**Instructions for the task**
In the secure boot code, what value does efi_get_secure_boot_mode return when secure is less than 0?

[Exercise text — start]

SecureBootMode efi_get_secure_boot_mode(void) {
        static SecureBootMode cache = _SECURE_BOOT_INVALID;

        if (cache != _SECURE_BOOT_INVALID)
                return cache;

        int secure = read_flag(EFI_GLOBAL_VARIABLE(SecureBoot));
        if (secure < 0) {
                if (secure != -ENOENT)
                        log_debug_errno(secure, "Error reading SecureBoot EFI variable, assuming not in SecureBoot mode: %m");

                return (cache = SECURE_BOOT_UNSUPPORTED);
        }

        /* We can assume false for all these if they are abscent (AuditMode and
         * DeployedMode may not exist on older firmware). */
        int audit    = read_flag(EFI_GLOBAL_VARIABLE(AuditMode));
        int deployed = read_flag(EFI_GLOBAL_VARIABLE(DeployedMode));
        int setup    = read_flag(EFI_GLOBAL_VARIABLE(SetupMode));
        log_debug("Secure boot variables: SecureBoot=%d AuditMode=%d DeployedMode=%d SetupMode=%d",
                  secure, audit, deployed, setup);

        return (cache = decode_secure_boot_mode(secure, audit > 0, deployed > 0, setup > 0));
}

static int read_efi_options_variable(char **ret) {
        int r;

        /* In SecureBoot mode this is probably not what you want. As your cmdline is cryptographically signed
         * like when using Type #2 EFI Unified Kernel Images (https://uapi-group.org/specifications/specs/boot_loader_specification)

[Exercise text — finish]
[Given records — start]

With PBEsol, we obtain for BaZn3O4 (Cmmm) a calculated smallest direct gap of 0.362 eV.
With PBEsol, we obtain for MgZn4S3Se2 (R3m, rhombohedral) a mean electron mass of 0.15 m_e.
Calculations on SbNS2F6 (C2/m, monoclinic) with r2SCAN+rVV10 yield a volume of 16.0 Å³/atom.
Calculations on F (Cmce, orthorhombic) (at 3 GPa) with PBEsol+D3(BJ) yield a lowest optical phonon at the zone centre (negative if imaginary) of 95.82 cm⁻¹.
Calculations on InSe (R-3m, rhombohedral) with r2SCAN+D3(BJ) (remark: without LO-TO splitting) yield a top optical phonon of 228 cm-1. Experimentally, InSe (gamma (layered), R3m) has a highest zone-centre phonon of 227 cm⁻¹ (Raman).
Calculations on MoSi2-type Ti2Pd (I4/mmm, tetragonal) with PBEsol yield a lattice constant a of 3.085 Å, a lattice constant c of 9.780 Å, a density of 7.213 g/cm³ and a mean distance to the nearest neighbour of 2.709 Å. When it is measured, a = 3.09, c = 10.04 Å (C11b).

[Given records — finish]

**Response to the task**
SECURE_BOOT_UNSUPPORTED